What to do
Using the excerpt on the G7 and Bitcoin, decide whether each statement agrees with it: (a) the G7 originated from a gathering of finance ministers; (b) the G7 rests on a legal basis; (c) the current G7 countries account for about half of the collective global net wealth. For each one, give yes or no plus the deciding words, quoted exactly.

Selected excerpt
----------------------------------------
The blacklisting of newly refined or mined Russian gold exemplifies the necessity of an immutable and fungible alternative form of money resistant against authorities having jurisdiction—regardless of that authority’s intentions. The Bitcoin network, a permissionless and relatively instant final settlement layer without any intermediaries, serves to provide the most reliable and secure payment system capable of transacting with anyone across the Earth. It would then follow that Bitcoin’s permissionless nature makes it the ideal money for enemies, like Russia, but similarly the ideal money for oneself.

While the participating members of the G7 have conveyed the ban’s intention is to bring a resolution to the tragic and needless war in Ukraine, the decisions made by those members do not provide a podium for a majority of the world to participate in these tight-knit, globally influential discussions.

One Group To Rule Them All

The G7, an international coalition consisting of Canada, France, Germany, Italy, Japan, the United Kingdom, the United States and the European Union as a non-enumerated member, addresses macroeconomic and monetary issues to achieve their global socio-economic goals. Originating from an ad hoc gathering of finance ministers centered around the Nixon shock and the 1970s oil crisis, their scope of discussion has broadened to also include international security, environmental objectives and humanitarian crises.

Although lacking a legal or institutional basis, these upper crust leaders wield substantial sway in the outcome of international diplomacy and economic action. Chosen representatives from non-member states and international organizations are invited to the summits as guests, yet the significantly influential group remains highly exclusive to formally join. The current countries in the G7 account for roughly 75% of the collective global net wealth and make up 777 million people, or approximately 10% of the global population.

Every year the G7 deliberates on the increasing instabilities of the world and how to solve them. Although the stated goal for the summit is to “progress towards an equitable world,” the people that are likely to be most affected by global instabilities are excluded from participating in the discussion. In effect, the summit’s ambitious goals are largely dependent on the self-interests of affluent countries representing a fraction of the global population. In some respects, the G7 operates as an oligarchy themselves given the disproportionate representation of the demographic they’re supposedly serving.
----------------------------------------
Records provided
Computed values

When La₄Ni₃Rh in Pmm2, No. 25 is calculated with DFT (r2SCAN), the formation energy from the elements is -0.40 eV/atom. When TlIn₄S₅Br in P2₁/m, No. 11 is calculated with DFT (r2SCAN), the formation energy from the elements is -0.79 eV/atom. We ran DFT (r2SCAN) on SrMo₂H₈ in Cm, No. 8 and found that its formation energy from the elements is -0.13 eV/atom. We ran r2SCAN+rVV10 on NaLiTl2Cl8 in I-4 and found that its formation energy from the elements is -1.30 eV/atom. We ran r2SCAN+rVV10 on Tl2Sr3Br8 in C2/m and found that its formation energy from the elements is -1.90 eV/atom. We ran DFT (r2SCAN) on Ba3Cu2Au4 in C2/m and found that its formation energy from the elements is -0.59 eV/atom. When Fe13Pt3 in Amm2 is calculated with DFT (r2SCAN), the formation energy from the elements is -0.14 eV/atom. When Ca₅La in P6̄2m, No. 189 is calculated with DFT (r2SCAN), the formation energy from the elements is 0.03 eV/atom. When Y2ScPd in P4/mmm is calculated with DFT (r2SCAN), the formation energy from the elements is -0.39 eV/atom. When RbBa₂IrO₄ in I4/mmm, No. 139 is calculated with DFT (r2SCAN), the formation energy from the elements is -1.97 eV/atom. We ran DFT (r2SCAN) on Tl2Ag5F12 in P-1 and found that its formation energy from the elements is -1.53 eV/atom. We ran r2SCAN+rVV10 on La₂SnCl₂ in P3̄m1, No. 164 and found that its formation energy from the elements is -1.96 eV/atom. We ran DFT (r2SCAN) on Y₂Co₂SnGeC in Cm, No. 8 and found that its formation energy from the elements is -0.52 eV/atom. When Sc4RhAgAu2 in R-3m is calculated with DFT (r2SCAN), the formation energy from the elements is -0.75 eV/atom. We ran DFT (r2SCAN) on MgAl₇ in Fm3̄m, No. 225 and found that its formation energy from the elements is 0.01 eV/atom. We ran DFT (r2SCAN) on Zr₂NiRh₅ in Pbam, No. 55 and found that its formation energy from the elements is -0.69 eV/atom.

Calculated properties

| formula | system | theory | remark | electric quadrupole interaction constant C_Q(⁶⁷Zn) [MHz] | electric field gradient asymmetry parameter |
|---|---|---|---|---|---|
| amorphous InGaZnO4 of low density (5.53 g/cm³) | Zn atom (with a share of the trapped electrons; neighbours O at 1.84, 2.06 and 2.11 Å; nearest metal In at 2.43 Å; 3.86 Å from the defect) at an O vacancy holding one H (charge -1; as H on metal; the missing O was bonded to 3 In and 1 Ga; nearest metals Ga at 1.9 Å, In at 2.6 Å, In at 2.7 Å, In at 3.1 Å and Ga at 3.2 Å) | HSE06 on r2SCAN geometries | such values missed their lab check; a learned potential made the glass; metals trap two of the electrons, and in HSE06 such forms are almost never as stable as charge +1; includes a lasting rearrangement of the glass | -31.8 | 0.39 |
Simulation summary

Calculations on LaSc2RuO6 (R3, no. 146) (+2.25% shear strain between [0001] and [1-100]) with PET-OMat-S (machine-learned potential) yield an energy relative to the unstrained structure of 1.018 meV/atom and a shearing stress of 1.068 GPa.
Calculations on β-tin Si (I41/amd) (+2.4% uniaxial strain along [110]) with RPBE (remark: doubtful) yield an energy relative to the unstrained structure of 4.456 meV/atom.
With PET-OMat-S (machine-learned potential), we obtain for Ti2IrPdSi4 (Pm) (+0.75% uniaxial strain along [010]) an energy relative to the unstrained structure of 0.285 meV/atom and a uniaxial tensile stress (negative in compression) of 0.721 GPa.
Calculations on GeSiN2O (P21, no. 4) (-1% biaxial strain in the (100) plane) with LDA yield an energy relative to the unstrained structure of 1.874 meV/atom and a mean in-plane stress (negative in compression) of -2.293 GPa.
----------------------------------------
Solved problem
(a) Yes: "Originating from an ad hoc gathering of finance ministers"
(b) No: "lacking a legal or institutional basis"
(c) No: "roughly 75% of the collective global net wealth"